Governor Andrew Cuomo's State of the State address said that the Skyway "stands in the way" of shifts in the popularity of Downtown Buffalo. Last year, New York announced the winning design of the Skyway and are currently in the midst of an environmental study at the site which will complete by the middle of 2021. SWBR Architects won the competition with their "City of Lights" design. Their proposal has an estimated $330 million to $340 million price tag that could take years to complete and would need millions more in federal funding to complete.
"By removing the Skyway and investing in new infrastructure, New York State will free up over a dozen acres in downtown Buffalo and over 75 additional acres along the four-mile corridor, allowing Buffalo to capitalize on the City's most unique asset - it's waterfront," the governor's state of the state book said.
Buffalo Mayor Byron Brown gave Cuomo credit for moving the idea forward but said there are other priorities in the City of Buffalo such as tackling poverty, unemployment, health disparities, and more.
"There are different opinions about the Skyway," Brown said. "Some thing its critical for it to come down quickly. Others, not so much. The governor has taken the position that he would like to put things in the position where the Skyway can come down and the reuse of it will be even better for the Buffalo and Western New York community."
South District Councilman Chris Scanlon said the city will clearly have some say on the Skyway's future but echoed Brown's comments that the city will likely not put all its eggs in one basket.
"We have too many other things taking place with all the momentum the city has seen in the past few years," Scanlon said.
The Skyway soars over Canalside and any progress made on the Skyway will have some impact there. Erie Canal Harbor Development Corporation President Steve Ranalli said that if there no bridge there, it will help imagine what Canalside could be at its full potential.
"We've planned around the Skyway to this point," Ranalli said. "I think that Canalside has been moving forward in slow but steady steps and we certainly have a lot of development planned to open this year and more to get started. It's not a detriment to the project but if it were to come down, there would be up to 12 acres of land on the inner harbor side of things that would open up or be more easily developed in the long run. I think that's a positive thing."

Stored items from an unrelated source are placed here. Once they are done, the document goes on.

{"formula": "NbNO", "sg": "No. 109", "case": "(001) plane strained biaxially by +3%", "xc": "DFT (PBEsol)", "out-of-plane strain normal to (001) [%]": -3.922}
{"formula": "Ga3AlP2Sb2", "sg": "No. 38", "xc": "DFT (PBEsol)", "remark": "doubtful: the gap is so narrow that the bands may be inverted", "conduction-band effective mass [m₀]": 0.06}
{"formula": "WSTe", "sg": "No. 160", "case": "(0001) plane strained biaxially by +0.5%", "xc": "HSE06@PBE", "calculated lowest direct bandgap [eV]": 2.000}
{"formula": "lanthanum yttrium oxide", "sg": "No. 12", "case": "-3% equibiaxial strain in (001), other strain components zero", "xc": "DFT (PBEsol)", "mh* (harmonic average over directions) [m₀]": 1.963, "ΔE vs. the undeformed cell [meV/atom]": 30.46, "mean in-plane normal stress in the tension-positive convention [GPa]": -11.44}
{"formula": "Mo4SSe7", "sg": "No. 156", "case": "-3.6% equibiaxial strain in (0001), other strain components zero", "xc": "PBE+D3(BJ)", "ΔE vs. the undeformed cell [meV/atom]": 40.42, "mean in-plane normal stress in the tension-positive convention [GPa]": -9.815}
{"formula": "Hf2CoNi2Si4", "sg": "Imm2", "case": "at 3 GPa", "xc": "DFT (PBE)", "first-shell Ni bond distance (max.) [Å]": 2.758, "relative volume change [%]": -2.406}
{"formula": "YScInN3", "sg": "C2/m", "case": "at 16 GPa", "xc": "DFT (r2SCAN)", "first-shell Sc bond distance (max.) [Å]": 2.310, "relative volume change [%]": -7.181}
{"formula": "Cd4HgS5", "sg": "Imm2", "case": "+3% biaxial strain in the (001) plane", "xc": "WC", "remark": "doubtful: it includes the strain energy of another functional's geometry", "ΔE vs. the undeformed cell [meV/atom]": 5.829}
{"formula": "VReS2Se2", "sg": "No. 156", "xc": "PBE+D3(BJ)", "net magnetization [μB/atom]": 0.04}
{"formula": "CoNi2WO6", "sg": "R3", "case": "at 8 GPa", "xc": "PBEsol+U", "calculated energy band gap [eV]": 0.00}
{"formula": "Pb2HfTiO6", "sg": "No. 99", "case": "(110) plane strained biaxially by +0.8%", "xc": "MACE-MPA-0 (machine-learned potential)", "cell volume per atom [Å^3/atom]": 14.1}
{"formula": "Cd4S3Se", "sg": "No. 215", "xc": "LDA+SOC", "calculated energy band gap [eV]": 0.52}
{"formula": "Sr2HfZrO6", "sg": "No. 124", "xc": "DFT (PBE)", "remark": "doubtful: it includes the strain energy of another functional's geometry", "ΔHf [eV/atom]": -3.44}
{"formula": "La2FeCoSi2", "sg": "No. 115", "case": "(001) plane strained biaxially by -0.75%", "xc": "DFT (PBEsol)", "out-of-plane strain normal to (001) [%]": 0.806}
{"formula": "rock-salt zirconium nitride", "sg": "No. 225", "case": "(110) plane strained biaxially by +4.5%", "xc": "SevenNet-l3i5 (machine-learned potential)", "cell volume per atom [Å^3/atom]": 13.0, "observed": "unstrained ZrN (Fm-3m): volume = 11.99 Å³/atom (diffraction)"}
{"formula": "WAg", "sg": "Pm-3m", "xc": "DFT (r2SCAN)", "DOS near EF (about ±0.2 eV) [states/eV per atom]": 1.172, "mean carrier speed at the Fermi energy [10⁵ m/s]": 3.919}
{"formula": "Hf3V2", "sg": "No. 156", "xc": "MACE-MPA-0 (machine-learned potential)", "cell volume per atom [Å^3/atom]": 19.1}
{"formula": "copper stannate", "sg": "No. 12", "xc": "rSCAN", "DOS near EF (about ±0.2 eV) [states/eV per atom]": 0.303, "spin polarization P close to the Fermi level [%]": -99.96, "largest local spin magnetic moment μ_spin [Bohr magnetons]": 0.626}
{"formula": "dinickel silicide", "sg": "No. 225", "xc": "DFT (PBE)", "ΔHf [eV/atom]": -0.40, "observed": "Ni2Si (Pnma): formation enthalpy = -0.486 eV/atom (thermochemical value of Oelsen and Samson-Himmelstjerna)"}
{"formula": "NaSnN", "sg": "No. 186", "case": "-2% axial strain in the [0001] direction", "xc": "GW (G0W0 from PBE)", "calculated lowest direct bandgap [eV]": 1.856}
{"formula": "W3MoO12", "sg": "Pmm2", "case": "-4.5% biaxial strain in the (001) plane", "xc": "HSE06@PBE", "calculated lowest direct bandgap [eV]": 1.894}
{"formula": "Li2SrTaNbO7", "sg": "Cmmm", "xc": "MACE-MPA-0 (machine-learned potential)", "ΔHf [eV/atom]": -2.87}
{"formula": "Mn2SSe", "sg": "P3m1", "xc": "DFT (PBEsol)", "remark": "not the ground state", "cell parameter a [Å]": 4.023, "length of lattice vector c [Å]": 6.537, "density [g/cm^3]": 4.003, "mean nearest-neighbor separation [Å]": 2.426, "shortest Mn–X distance (X in the first shell) [Å]": 2.392, "first-shell Mn bond distance (max.) [Å]": 2.541}
{"formula": "B4N3P", "sg": "Pmm2", "xc": "DFT (r2SCAN)", "remark": "doubtful", "mh* (harmonic average over directions) [m₀]": 0.416}
{"formula": "stannite-type copper cadmium tin selenide", "case": "(001) plane strained biaxially by +1%", "xc": "DFT (PBE)", "calculated energy band gap [eV]": 0.00, "observed": "unstrained Cu2CdSnSe4 (I-42m): band gap = 0.96 eV"}
{"formula": "TaPtS4", "sg": "No. 10", "xc": "r2SCAN+D3(BJ)", "calculated energy band gap [eV]": 0.00}
{"formula": "AlGaN2", "sg": "No. 166", "xc": "DFT (PBE)", "elastic stiffness c33 [GPa]": 559.0, "elastic stiffness c44 [GPa]": 132.9, "Hill-averaged Poisson ratio": 0.214, "longitudinal wave velocity of the polycrystalline aggregate [km s⁻¹]": 8.874, "transverse elastic wave velocity in the polycrystal [km s⁻¹]": 5.353, "Debye temperature (elastic) [K]": 844.3}
{"formula": "HgPbSSe", "sg": "No. 25", "xc": "DFT-LDA", "remark": "without LO-TO splitting", "ω_max(Γ) [cm-1]": 227}
{"formula": "GaAlBi2", "sg": "No. 156", "case": "-4.5% axial strain in the [0001] direction", "xc": "DFT (PBE)", "DOS near EF (about ±0.2 eV) [states/eV per atom]": 0.067, "ΔE vs. the undeformed cell [meV/atom]": 16.05, "uniaxial tensile stress (negative in compression) [GPa]": -3.440}
{"formula": "alpha-tin", "sg": "No. 227", "case": "under 2 GPa", "xc": "DFT (r2SCAN)", "calculated energy band gap [eV]": 0.00, "observed": "Sn (α, Fd-3m) at ambient pressure: band gap = 0.0 eV (300 K)"}
{"formula": "CdSnS3", "sg": "No. 155", "xc": "DFT (PBEsol)", "cell volume per atom [Å^3/atom]": 22.0}
{"formula": "HfSnTe4", "sg": "No. 82", "case": "(001) plane strained biaxially by -1.2%", "xc": "DFT (PBEsol)", "remark": "doubtful: the gap is so narrow that the bands may be inverted", "conduction-band effective mass [m₀]": 0.60}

The good news for Canalside is that the Skyway only impacts about one-quarter of the land that the popular area encompasses. Ranalli said none of the upcoming projects like Heritage Point or the mixed-use development on the North Aud Block will be impacted by what happens on the Skyway. Land near the Skyway could close down if the Skyway is torn down, but Ranalli said it's a short-term interruption that would be outweighed by the long-term gains.